I dearly love to travel. And whenever I’m making plans for a trip (because I am one of those people who tends to make a plan for each day of the trip), I usually include a visit to whatever museum(s) happen to be there. In light of our current circumstances, I have found myself reminiscing about my past visits to these museums and thinking more critically about my visits. One of the most interesting and thought-provoking ones was my visit to the Egyptian Museum in Cairo. I think almost all of us had that ancient Egypt obsession when we were kids – for me, it entailed toting around a huge gold Egyptology book for kids, drawing pyramids with imagined traps inside to deter grave robbers, studying hieroglyphics, and promising myself that one day I would go to see the pyramids.
So you can imagine the depths of my delight when I had the chance to travel to Egypt and plan my visit to the Egyptian Museum. Nearly stuffed to the rafters with ancient Egyptian artifacts (so full, in fact, that newly-discovered artifacts are often put back into the ground with their location recorded in order to avoid having to find storage for yet another ancient object), what surprised me was that the Egyptian Museum was almost a monument to the history of Egyptology itself. Before I even entered the museum, I noticed the monument to Auguste Mariette and other prominent Egyptologists of the twentieth century. Almost all of these Egyptologists were not Egyptian, but rather European, many of whom were either French or British. Unsurprising, given Egypt’s history with these two nations. The architecture of the museum itself also has classical Western influences, with the ionic columns and Egyptian-stylized muses adorning the entryway.
Once I entered the museum after waiting in the incredibly long line outside the gates, I was struck by the vastness of the hall before me and the seemingly endless array of artifacts. Mounted unobtrusively on a column – it is very easy to miss – was a very sad replica of the Rosetta Stone.
Thin and less than half the size of the real one, this replica was an unimpressive imitation of the real thing and served as a reminder – to me, at least – of the extensive collection the British Museum has of artifacts that are culturally significant to nations around the world. I continued to make my way through the museum, which is organized chronologically. Many of the artifacts, as I progressed deeper and deeper into the museum, actually did not have any labels accompanying them. Those that did, I found, looked as though they had been there since the time of the Egyptologists who are remembered outside in the monument with Auguste Mariette. They were also just simply that – a label. No interpretation or description of cultural significance; just a short and to the point description of what the object is and where it was found. To be fair, there were some labels that were more updated with fuller descriptions. The small exhibit dedicated to Akhenaten, I remember, was fascinating. However, I do remember being a bit frustrated by all those artifacts – and even mummies – who sat quietly in their cases in a dusty corner without any description of what (or who) they were. It is as though the museum is rather more like a storage space that guests can wander through, or as though it was simply put on display before having to quickly move on to prepare space for the next artifact.

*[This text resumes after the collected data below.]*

DFT results

CaSiN2 (space group Pna21, no. 33)
functional: r²SCAN+U, at the ground state's structure
estimated depth of Eu²⁺'s 5d level below the conduction band: 0.85 eV

K2SiF6 (space group R-3m)
functional: r²SCAN+U, at the ground state's structure
estimated depth of Eu²⁺'s 5d level below the conduction band: 0.94 eV

CaGeN2 (space group I-42d, no. 122)
functional: r²SCAN+U, at the ground state's structure
estimated depth of Eu²⁺'s 5d level below the conduction band: 0.26 eV

NaLi3Se2 (space group P-4m2, no. 115)
functional: r²SCAN+U ΔSCF estimate
estimated depth of Eu²⁺'s 5d level below the conduction band: 0.61 eV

When rhombohedral Sr$_2$SCl$_2$ [R-3m, rhombohedral] is calculated with r2SCAN+D3(BJ), the heat of formation is -2.72 eV per atom.
We ran PBEsol on Pd5Hg [Cmmm] and found that its heat of formation is -0.11 eV per atom.
When tetragonal LiCo$_2$GaO$_4$ [I-42m, tetragonal] is calculated with r²SCAN, the heat of formation is -1.64 eV per atom.
We ran MACE-MPA-0 (machine-learned potential) on MgRhCu2 [I4/mmm] (remark: doubtful: it relaxed to a cell whose proportions differ from the given one's by over 8%) and found that its heat of formation is -0.17 eV per atom.
We ran r2SCAN+D4 on orthorhombic RbAg$_2$H$_3$ [Immm, orthorhombic] and found that its heat of formation is 0.04 eV per atom.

I remember having the distinct impression that it was as if many artifacts had only just been discovered and put out for guests to see, giving rise to my feeling that the museum is not only providing a history of ancient Egypt but also a history of Egyptology and the discovery of these fascinating artifacts. The many crates left lying in various corners (or even in the middle of some of the galleries) whose ancient contents one could only guess at only contributed to this sense.
While I certainly had a wonderful visit, I also felt that the Egyptian Museum was long overdue for an update. Which is why I was delighted to learn that the Grand Egyptian Museum is in the works and will open soon (although this opening date has been delayed a few times it seems). We drove past it on our way to the pyramids and I was in awe of the sheer size of the building as well as the highly stylized pyramid-inspired architecture. The Tutankhamun collection will be moved there and many artifacts that have never been on display will soon be appreciated by visitors.
I wonder, however, if visits to the Egyptian Museum will dwindle if the Tutankhamun exhibit moves out of it to the Grand Egyptian Museum. Hopefully, as the efforts to open the Grand Egyptian Museum continue, there will also be work done towards updating the original Egyptian Museum. The museum’s central location in Tahrir Square and its bright red-hued building makes it a bit difficult to sweep off to the side and simply forget about it. To do so would in some respects be the erasure of Egypt’s complex history of the study of its own past.